At the same time, another fellow New Orleanian, pianist and vocalist Harry Connick Jr., had also become a best-selling jazz artist, while Branford had launched a career of his own. By the fall of 1990, albums by all three occupied the top five spots on the Billboard magazine jazz sales charts, and in 1990 Wynton Marsalis was featured on the cover of Time magazine on October 22, 1990, with a headline announcing “The New Jazz Age.”

Prize-Winning Composer

In addition to influencing the public perception of jazz, however, Marsalis had, from the beginning, intended on bringing about a more substantial change in American culture, applying what one noted jazz historian described as his “doctrine of seriousness.” Marsalis best explained the origins of this attitude in comments he made about a temporary falling-out he had with his brother Branford: “With my brother, the whole battle has been over the question of what is jazz’s place in American culture. Is it some lightweight music that has no substance, or is it an art form that informs us about American democracy, about what it means to live in the [present] century?”

As a consequence of this more-profound agenda, once Marsalis had become a nationally prominent figure, his artistic focus changed in two noticeable ways. First, he began reaching back to earlier, pre-World War II influences, including what one close advisor described as “the rhythms and colors of the blues.” And second, he began exploring long-form compositions to achieve a grander and more significant expression of his vision for what jazz could be.

Toward this end, Marsalis began working diligently as a composer, with a New Orleans-influenced CD released in 1989, The Majesty of the Blues, serving as a marker for this aesthetic and cultural turning point. And a mid-1990s jazz oratorio, Blood on the Fields, based on the experience of slavery, marked a pinnacle of personal and cultural success, in 1997 winning the first Pulitzer Prize ever awarded a work of jazz composition.

Cultural Ambassador

Commenting on Marsalis’ success with Blood on the Fields, one observer wrote that Marsalis has proven “[j]azz need no longer be marginalized, neither in its structures nor in its emotional and intellectual ambitions.” He might have added, given Marsalis’ even grander and more-ambitious vision, that jazz need not be marginalized in its cultural and political aspects, either. Thanks to Marsalis’ hands-on guidance over more than two decades, New York City’s Lincoln Center—the prominent midtown Manhattan home to more than a dozen highly regarded arts organizations such as the New York Philharmonic, New York City Ballet, and Metropolitan Opera—now includes an organization dedicated solely to jazz.

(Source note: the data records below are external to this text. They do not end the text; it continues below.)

Calculated properties

* CoNiPtSi₆ [Imm2]: SevenNet-l3i5 (machine-learned potential) E_form -0.4 eV atom⁻¹
* TaNbAsP(010) [Imm2], slab thickness = 8.5 Å: r2SCAN meta-GGA surface energy γ 2.7 J/m2
* SnO₂, P_O in a sheet, P doping level: 4.17%: PBEsol+D3(BJ) net magnetic moment of the simulation cell (spin only) 1 Bohr magnetons, maximum local spin moment 0.596 Bohr magnetons
* CuCrS2 [R3m]: GGA-PBEsol maximum local spin moment 2.578 Bohr magnetons; vs experiment: ordered moment 2.37 μB (for Cr, by neutron diffraction)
bare buckled-dimer Ge(100)-p(2×2) vs a-SiO₂ (4.1 OH/nm²), initial uptake of GeCl4 with no inhibitor, precursor partial pressure 10 Pa by transition-state theory on r2SCAN+rVV10 (no better than guessing on published processes) (remark: this method missed its lab check on sticking probabilities; first steps on ideal surfaces, not a film's selectivity; one patch of a glass that a learned potential made; the reference surface relaxed to a lower form; the slab has a lower form; this approach missed its lab check on selectivity; uptake on SiO2 may be too high) => number of orders of magnitude by which the uptake rate on bare Ge exceeds that on SiO₂ at 400 °C 4.9, number of orders of magnitude by which the uptake rate on bare Ge exceeds that on SiO₂ at 500 °C 4.3, number of orders of magnitude by which the uptake rate on bare Ge exceeds that on SiO₂ at 600 °C 3.9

By 2008, Jazz at Lincoln Center had occupied its own home in a recently constructed complex occupying roughly 150,000 square feet on three floors of the Time Warner Center adjacent to Lincoln Center. Constructed at a cost of $128 million, the complex includes four separate performance spaces, a rehearsal space, a recording studio, an archive for music scores, a library, and administrative offices. Supporting the Jazz at Lincoln Center Orchestra as well as more than a thousand performance, educational, and broadcast events around the world, the organization’s annual budget had reached $38 million in 2008.

Establishing a permanent and culturally prominent home for jazz, which, according to The Wall Street Journal, “now stands as something sturdy and, historical context, thoroughly original,” may prove to be Marsalis’s crowning achievement in what one observer has described as “the most spectacular jazz career in the past forty years.”